HC Deb 25 October 1983 vol 47 cc134-6
14. Mr. Hardy

asked the Secretary of State for Education and Science if he has now studied Her Majesty's inspectorates' report on standards in schools.

15. Mr. Haselhurst

asked the Secretary of State for Education and Science what representations he has received following the publication of Her Majesty's inspectorates' annual report on education expenditure for 1982.

Sir Keith Joseph

I have studied carefully Her Majesty's Inspectorate's report on the effects of local authority expenditure policies on the education service in 1982 and have received a small number of representations specifically about it.

Mr. Hardy

Does the Secretary of State accept that the public, having a proper and substantial interest in education, are entitled not only to be fully informed about this important report, but to be assured that the matter will be considered properly? Will the right hon. Gentleman do his best to make sure that there is a debate on the matter so that the Government and, perhaps, Conservative education authorities can respond to the charge that they are a pernicious influence on our young people and the state sector of education?

Sir Keith Joseph

I agree that the public should be informed, but it was my right hon. and learned Friend the Member for Warrington, South (Mr. Carlisle), who was my predecessor—not any member of the Opposition— who decided to publish the report. I have followed his example. The Opposition have plenty of opportunities to choose that subject for a debate if they wish.

Mr. Haselhurst

I acknowledge that the overall figures on expenditure per pupil and pupil-teacher ratios are good, but what action does my right hon. Friend hope will be taken to remedy some of the specific deficiencies identified by Her Majesty's inspectors?

Sir Keith Joseph

In general, the remedying of individual deficiencies identified in the report is for the local education authorities.

Mr. Alton

Given the Secretary of State's belief in parental choice and that Her Majesty's inspectors found no appreciable difference between the standards of education in co-educational schools and single sex schools, what is the Secretary of State's view on local education authorities which propose to remove totally the single sex option?

Sir Keith Joseph

The hon.
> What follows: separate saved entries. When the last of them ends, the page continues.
Computed values

[HSE06@PBE] Ga2AlP3 (gallium aluminum phosphide) in #44, neutral antisite phosphorus on the aluminum sublattice, 30-atom cell: calculated widest gap near the Fermi level = 1.293 eV, calculated gap between filled and empty levels = 0.469 eV
[PET-MAD-S 1.6 (machine-learned potential)] Ti2Nb2CN3 in I4/mmm: volume = 10.4 Å³ per atom
[RPBE] ordered Sn0.5Ge0.5O2(001) slab in #14, 4.9 Å film: ionization potential = 7.05 eV
[HSE06@PBE] ordered In0.25Ga0.75Se in #156: calculated widest gap near the Fermi level = 1.233 eV, calculated gap between filled and empty levels = 1.233 eV
[r²SCAN] NbN (niobium nitride) in #109: calculated band gap = 0.50 eV [measured: NbN (phase not stated): band gap = 0 eV (a metal, no gap)]
[LDA] AsSb3STe2Se3 in Cm, Si substituting for Sb (next to 2 S, 2 Se and 1 Te), 1 in 9 (remark: doubtful: it includes the strain energy of another functional's geometry): substitution energy = 0.74 eV
[GGA-PBEsol] B2 MnRh(110) slab, 16.9 Å film: work function = 4.62 eV
[GGA-PBE] Sc5InN6 in C2/m, (100) surface, 9.5 Å film (remark: doubtful: it includes the strain energy of another functional's geometry): surface energy = 2.71 J/m²
[GGA-PBE] tetragonal gamma-AlLiO2(001) slab, 9.4 Å film: ionization potential = 6.28 eV
[r²SCAN] GeO12Si2Sn3 in #3: density = 3.956 g/cm³, mean distance to the nearest neighbour = 1.725 Å, lattice constant a = 5.103 Å, lattice constant b = 5.688 Å, lattice constant c = 9.814 Å, β of the conventional cell = 93.95 °
[optB86b-vdW] ordered Mg0.75Cd0.25, (0001)-oriented slab, about 10 Å thick: work function = 4.02 eV
[r²SCAN] HfVSi in P4/nmm: density of states within about 0.4 eV of the Fermi level = 0.442 states/eV per atom
[PET-MAD-S 1.6 (machine-learned potential)] ordered ThAs0.25P0.75 in #229: volume = 22.9 Å³ per atom
[LDA] orthorhombic GeSe, two-dimensional crystal, 1 layer: electron affinity = 3.70 eV [measured: GeSe (Pnma): electron affinity = 4.27 eV (ionisation energy less the band gap)]
[LDA (VWN)] intermetallic RuNiAl2(110) slab in #123, 12.6 Å film (remark: doubtful: it includes the strain energy of another functional's geometry): surface energy = 2.32 J/m²
[GGA-PBE] Al2Cs2O3S in #166 (remark: doubtful: the cell and its end members may not have kept one structure): energy of mixing from CsAlO2 and CsAlS2 in the Fd-3m structure = -50.01 meV/atom
[GGA-PBE] TiRuSi (titanium ruthenium silicide) in #62, (001) facet, 3.6 Å film: work function = 3.91 eV
[GGA-PBEsol] ordered Sb2Se1.5Te1.5(110) slab in #2, 7.0 Å film: calculated band gap = 0.66 eV [measured: bulk Sb2Se1.5Te1.5 (alloy): optical gap = 0.09 eV (optical properties)]
[HSE] ClScTe, two-dimensional crystal, under +1% of biaxial strain in its plane (remark: doubtful): ionization potential = 4.98 eV
[AM05] BaMg2Bi2 in P-3m1: calculated widest gap near the Fermi level = 0.469 eV, calculated gap between filled and empty levels = 0.469 eV
[PET-OMat-S (machine-learned potential)] intermetallic PtFe in #166: volume = 14.1 Å³ per atom [measured: PtFe (P4/mmm): volume = 13.70 Å³/atom (diffraction)]
[GGA-PBEsol] LaSbTe in P4/nmm, (100) surface, 8.7 Å film: electron affinity = 4.22 eV
[PBE+rVV10L] Cu2FN in #115: density of states within about 0.4 eV of the Fermi level = 0.377 states/eV per atom
[GGA-PBEsol] Ag6AlSb (silver aluminum antimonide) in #25: volume = 17.5 Å³ per atom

Calculated properties

DFT (PBEsol) predicts that the (001) surface of GeSiN₂O in #4 (slab thickness = 9.6 Å) has an E_vac − E_CBM of 3.84 eV.

PBE+D3(BJ) gives a 2D slab of BiNbS₂Se₂ in #6 (3L) (remark: doubtful) an E_vac − E_CBM of 5.33 eV.

r²SCAN+D3(BJ) gives a 2D slab of InSbSTe₂ in #160 (3L) (remark: doubtful) an E_vac − E_CBM of 4.92 eV.

DFT (PBEsol) gives a (112̄0) thin film of K₂PtC₂ (around 10 Å in thickness, indices relative to the ordered structure's axes, outermost K exchanged for Rb) an E_vac − E_CBM of 1.35 eV.

DFT-LDA gives a 2D slab of SnO an E_vac − E_CBM of 2.75 eV.

DFT (PBEsol) predicts that the (110) surface of orthorhombic tridymite (SiO₂) in #20 (slab thickness = 13.1 Å) has an E_vac − E_CBM of 5.04 eV. In experiments on SiO2 (phase not stated), the electron affinity is 0.9 eV.

PBE0@PBE gives a sheet of Ag4BrClI2 in I4mm (1 layer) (remark: doubtful) an E_vac − E_CBM of 3.83 eV.

PW91 predicts that the (001) surface of γ-LiAlO₂ (slab thickness = 7.8 Å) has an E_vac − E_CBM of 2.56 eV.

DFT (PBEsol) predicts that the (110) surface of TiSnS₄ in #74 (slab thickness = 7.5 Å) has an E_vac − E_CBM of 5.51 eV.

r²SCAN+D3(BJ) predicts that a 2D slab of In₂TeSe in #160 (2L) has an E_vac − E_CBM of 4.53 eV.

PBE0@PBE gives the (001) surface of Ta3N5 in Cmcm (20.7 Å film) an E_vac − E_CBM of 2.78 eV.

DFT-LDA gives a 2D slab of SnBiSbTe₄ in #11 (2L) an E_vac − E_CBM of 4.53 eV.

Simulation summary

compound  space group  theory  result
Y2Ir3PdGe4  P-4m2  DFT-r2SCAN  interband ε2 at 3 eV 9.1; interband ε2 at 5 eV 7.4
Ba2PdCuBi2  P-6m2  r2SCAN+rVV10  interband ε2 at 0.5 eV 8.4; interband ε2 at 0.75 eV 8.7; interband ε2 at 1 eV 17; interband ε2 at 1.25 eV 7.7; interband ε2 at 1.5 eV 8.8; interband ε2 at 2 eV 11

compound & symmetry & case & functional & remark & workfunction [eV] & measured \\
\hline
Be3Ni & I4/mmm, No. 139 & (100) face, 7.8 Å film & r2SCAN & - & 4.59 & - \\
NiPdSi & Amm2, No. 38 & (010) face, 22.5 Å film & r2SCAN & - & 4.89 & - \\
MoPb2 & P6_422, No. 181 & (0001) face, 10.1 Å film & HSE06 & - & 3.73 & - \\
FeNi & C2/m, No. 12 & (001) face, 12.8 Å film & r2SCAN & - & 4.16 & - \\
Ge3NiPt5Si & Amm2, No. 38 & (010) face, 6.9 Å film & r2SCAN & - & 4.93 & - \\
hexagonal Si2Ta & - & (0001) face, 10.9 Å film & r2SCAN+rVV10 & - & 4.23 & Si2Ta (P6222): work function 4.71 eV (298 K) \\
BaGa4Sn & P3m1, No. 156 & (11-20) face, 7.1 Å film & r2SCAN & doubtful & 3.24 & - \\
FeB-type TiSi & Pnma & (001) surface, 10.0 Å film & WC & - & 4.11 & - \\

First-principles data

At the HSE06 ΔSCF on r2SCAN geometries level, a Zn atom (neighbours O at 2.07, 2.08, 2.11, 2.16 and 2.16 Å; nearest metal Zn at 2.71 Å; 3.2 Å from the defect) at interstitial H (charge +1; as a hydroxyl; nearest metals Zn at 2.4 Å, In at 2.7 Å, In at 2.9 Å, Zn at 2.9 Å and In at 2.9 Å) in amorphous InGaZnO4 (remark: not checked against measurements; a learned potential made the glass; includes a lasting rearrangement of the glass; without the cell's charged background, about 0.2 eV higher per unit of positive charge) shows a core-level Zn 2p binding-energy shift (relative to its element's mean in the defect-free film) of 0.27 eV.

Gentleman tempts me, but as I have a quasi-judicial function in relation to proposals by local education authorities, and as I suspect that his question conceals a local dilemma, I must reserve my position.

Mr. McQuarrie

Is my right hon. Friend aware that before Her Majesty's inspectors report on standards in schools is sent to him, a draft is prepared by the headmasters and directors of education for the schools concerned? [Interruption.] Therefore, does he believe that the report submitted to him is unbiased?

Mr. Speaker

Order. Before the Secretary of State replies, may I ask for silence? This is an important Question Time and there is much noise.

Sir Keith Joseph

No doubt Her Majesty's inspectors ask for factual information before they visit schools, but there is no question of bias.

Mrs. Beckett

Will the Secretary of State take this opportunity to dissociate himself from the moves to reintroduce the process of selection, which has already failed the nation once? Does he agree that that selection process has a great deal more to do with saving money by not educating the nation's children properly than it ever had to do with educational standards?

Sir Keith Joseph

I am not sure how that issue arises on this question, but I shall certainly not dissociate myself from any initiative or proposal that a duly elected local education authority decides, in its own wisdom, to propose to me. I have to take account of the arguments for and the objections to any such proposal or initiative. I shall continue to do that and judge on the merits of the case as it affects children.